List every person named in the column on the RBA below, in order of first appearance.

━━ Document segment

RBA needs massive overhaul

The RBA is hierarchical, insular, supercilious, hubristic, and resistant to outside influence.
Christopher Joye

Coolabah Capital

First a shout-out to the UFC’s pound-for-pound king, Alex Volkanovski, for retaining his number one position across all weight classes following his fight in Perth with Islam Makhachev, which this column previewed.

I am confident that the UFC’s featherweight champion, who hails from the mean streets of Wollongong, will comfortably prevail over the Dagestani in their inevitable rematch and claim his deserved double-champ status.

Now, to another cage match: Reserve Bank of Australia governor Phil Lowe’s battle versus the rest of the world.

This is really a sad situation that I am honestly at pains to write about, and have avoided doing so for some time.

For the record, it is worth making a few preliminary points. The RBA is equipped with hundreds of extremely talented analysts that pour a great deal of energy into advancing our understanding of the economy.

Phil himself has been an absolute superstar for much of his career, and is regarded as extremely honest, diligent, bright and focused on serving the best interests of the people.

━━━━
━━ Supplied data

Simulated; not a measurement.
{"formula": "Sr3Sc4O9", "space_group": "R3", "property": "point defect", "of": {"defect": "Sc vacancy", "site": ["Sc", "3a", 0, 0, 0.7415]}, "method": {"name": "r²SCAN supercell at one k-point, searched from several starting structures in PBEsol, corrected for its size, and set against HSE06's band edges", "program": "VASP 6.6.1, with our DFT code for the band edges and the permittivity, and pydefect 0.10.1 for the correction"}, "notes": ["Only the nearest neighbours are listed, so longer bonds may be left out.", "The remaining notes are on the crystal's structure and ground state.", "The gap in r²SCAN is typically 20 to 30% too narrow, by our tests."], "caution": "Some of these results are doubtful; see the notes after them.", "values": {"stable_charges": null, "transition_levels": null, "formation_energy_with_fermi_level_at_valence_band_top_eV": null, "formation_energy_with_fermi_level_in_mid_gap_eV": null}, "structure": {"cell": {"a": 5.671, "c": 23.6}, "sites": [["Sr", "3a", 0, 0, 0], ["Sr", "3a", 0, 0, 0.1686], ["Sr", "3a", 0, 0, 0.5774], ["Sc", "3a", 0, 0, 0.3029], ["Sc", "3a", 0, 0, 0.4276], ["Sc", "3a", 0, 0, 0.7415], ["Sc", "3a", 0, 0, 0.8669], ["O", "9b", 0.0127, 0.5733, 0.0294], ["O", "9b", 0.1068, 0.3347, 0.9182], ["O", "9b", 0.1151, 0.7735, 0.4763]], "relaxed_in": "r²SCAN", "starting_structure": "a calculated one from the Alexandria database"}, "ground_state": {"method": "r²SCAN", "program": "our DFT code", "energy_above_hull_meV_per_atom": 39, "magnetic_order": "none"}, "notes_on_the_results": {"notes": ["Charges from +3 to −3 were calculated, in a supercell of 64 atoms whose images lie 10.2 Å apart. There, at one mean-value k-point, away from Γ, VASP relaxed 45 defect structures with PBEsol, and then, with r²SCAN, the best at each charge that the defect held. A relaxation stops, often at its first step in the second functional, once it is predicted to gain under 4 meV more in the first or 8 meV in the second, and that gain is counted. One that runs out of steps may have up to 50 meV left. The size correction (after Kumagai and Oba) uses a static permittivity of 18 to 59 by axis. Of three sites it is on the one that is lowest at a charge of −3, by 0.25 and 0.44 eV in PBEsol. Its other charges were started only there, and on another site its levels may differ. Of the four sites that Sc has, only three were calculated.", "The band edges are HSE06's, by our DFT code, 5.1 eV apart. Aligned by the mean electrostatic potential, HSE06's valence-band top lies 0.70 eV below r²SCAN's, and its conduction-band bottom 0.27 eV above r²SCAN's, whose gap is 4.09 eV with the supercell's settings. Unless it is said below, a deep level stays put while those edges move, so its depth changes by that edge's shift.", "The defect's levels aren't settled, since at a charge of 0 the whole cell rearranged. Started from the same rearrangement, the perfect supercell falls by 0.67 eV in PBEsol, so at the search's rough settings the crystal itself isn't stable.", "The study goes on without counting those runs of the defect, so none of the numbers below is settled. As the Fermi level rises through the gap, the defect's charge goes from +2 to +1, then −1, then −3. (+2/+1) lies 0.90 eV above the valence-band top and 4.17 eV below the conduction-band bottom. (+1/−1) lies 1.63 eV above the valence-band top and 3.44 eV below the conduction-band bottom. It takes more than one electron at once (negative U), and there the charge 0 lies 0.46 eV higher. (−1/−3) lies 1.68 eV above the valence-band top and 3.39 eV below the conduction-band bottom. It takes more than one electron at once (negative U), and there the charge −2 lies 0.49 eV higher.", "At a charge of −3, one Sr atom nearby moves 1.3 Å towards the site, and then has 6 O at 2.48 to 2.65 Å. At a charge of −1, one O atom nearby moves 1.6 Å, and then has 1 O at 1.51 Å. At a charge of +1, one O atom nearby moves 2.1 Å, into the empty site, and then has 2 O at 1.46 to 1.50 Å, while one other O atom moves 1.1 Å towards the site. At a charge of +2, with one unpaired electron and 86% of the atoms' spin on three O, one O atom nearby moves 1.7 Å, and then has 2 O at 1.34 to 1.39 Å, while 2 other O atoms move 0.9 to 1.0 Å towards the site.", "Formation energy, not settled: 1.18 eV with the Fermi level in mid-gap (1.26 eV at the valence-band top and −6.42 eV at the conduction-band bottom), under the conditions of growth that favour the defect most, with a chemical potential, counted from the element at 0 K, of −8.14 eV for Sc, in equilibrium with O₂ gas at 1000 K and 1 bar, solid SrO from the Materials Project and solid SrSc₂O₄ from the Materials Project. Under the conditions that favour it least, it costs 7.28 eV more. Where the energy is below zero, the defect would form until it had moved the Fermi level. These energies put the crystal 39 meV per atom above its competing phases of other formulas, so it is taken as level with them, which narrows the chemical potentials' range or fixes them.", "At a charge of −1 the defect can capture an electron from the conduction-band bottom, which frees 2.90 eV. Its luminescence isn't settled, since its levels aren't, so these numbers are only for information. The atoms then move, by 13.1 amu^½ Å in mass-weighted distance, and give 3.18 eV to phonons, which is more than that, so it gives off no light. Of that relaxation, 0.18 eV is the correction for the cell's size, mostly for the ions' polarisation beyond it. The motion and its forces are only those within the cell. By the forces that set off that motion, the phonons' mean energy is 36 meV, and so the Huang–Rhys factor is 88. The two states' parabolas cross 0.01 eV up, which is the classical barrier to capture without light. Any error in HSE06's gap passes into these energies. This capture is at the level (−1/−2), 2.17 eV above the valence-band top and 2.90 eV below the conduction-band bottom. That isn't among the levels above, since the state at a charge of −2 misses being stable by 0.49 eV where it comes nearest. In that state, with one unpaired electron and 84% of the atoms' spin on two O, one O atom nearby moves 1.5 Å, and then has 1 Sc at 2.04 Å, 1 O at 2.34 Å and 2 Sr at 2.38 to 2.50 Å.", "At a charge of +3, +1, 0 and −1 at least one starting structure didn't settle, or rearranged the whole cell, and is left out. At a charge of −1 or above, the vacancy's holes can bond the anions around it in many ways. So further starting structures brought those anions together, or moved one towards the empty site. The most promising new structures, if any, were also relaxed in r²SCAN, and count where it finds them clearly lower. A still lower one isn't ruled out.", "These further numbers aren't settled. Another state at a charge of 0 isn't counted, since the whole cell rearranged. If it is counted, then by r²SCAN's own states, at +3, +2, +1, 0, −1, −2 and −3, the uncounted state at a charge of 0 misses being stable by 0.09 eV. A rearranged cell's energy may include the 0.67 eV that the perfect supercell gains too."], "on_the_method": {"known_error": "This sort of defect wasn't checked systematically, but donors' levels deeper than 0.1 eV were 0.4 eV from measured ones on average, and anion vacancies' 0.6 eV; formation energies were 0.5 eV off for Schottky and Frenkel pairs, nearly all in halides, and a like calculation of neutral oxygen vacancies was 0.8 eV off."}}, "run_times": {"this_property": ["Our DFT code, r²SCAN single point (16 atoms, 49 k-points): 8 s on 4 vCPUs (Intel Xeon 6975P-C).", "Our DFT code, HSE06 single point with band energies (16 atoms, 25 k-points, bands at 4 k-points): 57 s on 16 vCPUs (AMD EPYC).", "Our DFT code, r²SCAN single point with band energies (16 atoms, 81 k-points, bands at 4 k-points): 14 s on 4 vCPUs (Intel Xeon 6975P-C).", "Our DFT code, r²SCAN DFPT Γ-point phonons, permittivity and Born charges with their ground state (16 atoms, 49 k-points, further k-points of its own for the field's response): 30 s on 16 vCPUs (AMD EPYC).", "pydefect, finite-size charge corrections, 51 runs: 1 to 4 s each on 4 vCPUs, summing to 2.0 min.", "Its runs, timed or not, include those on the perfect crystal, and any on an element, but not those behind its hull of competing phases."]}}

━━━━

◆ **Task result**
Christopher Joye, Alex Volkanovski, Islam Makhachev, Phil Lowe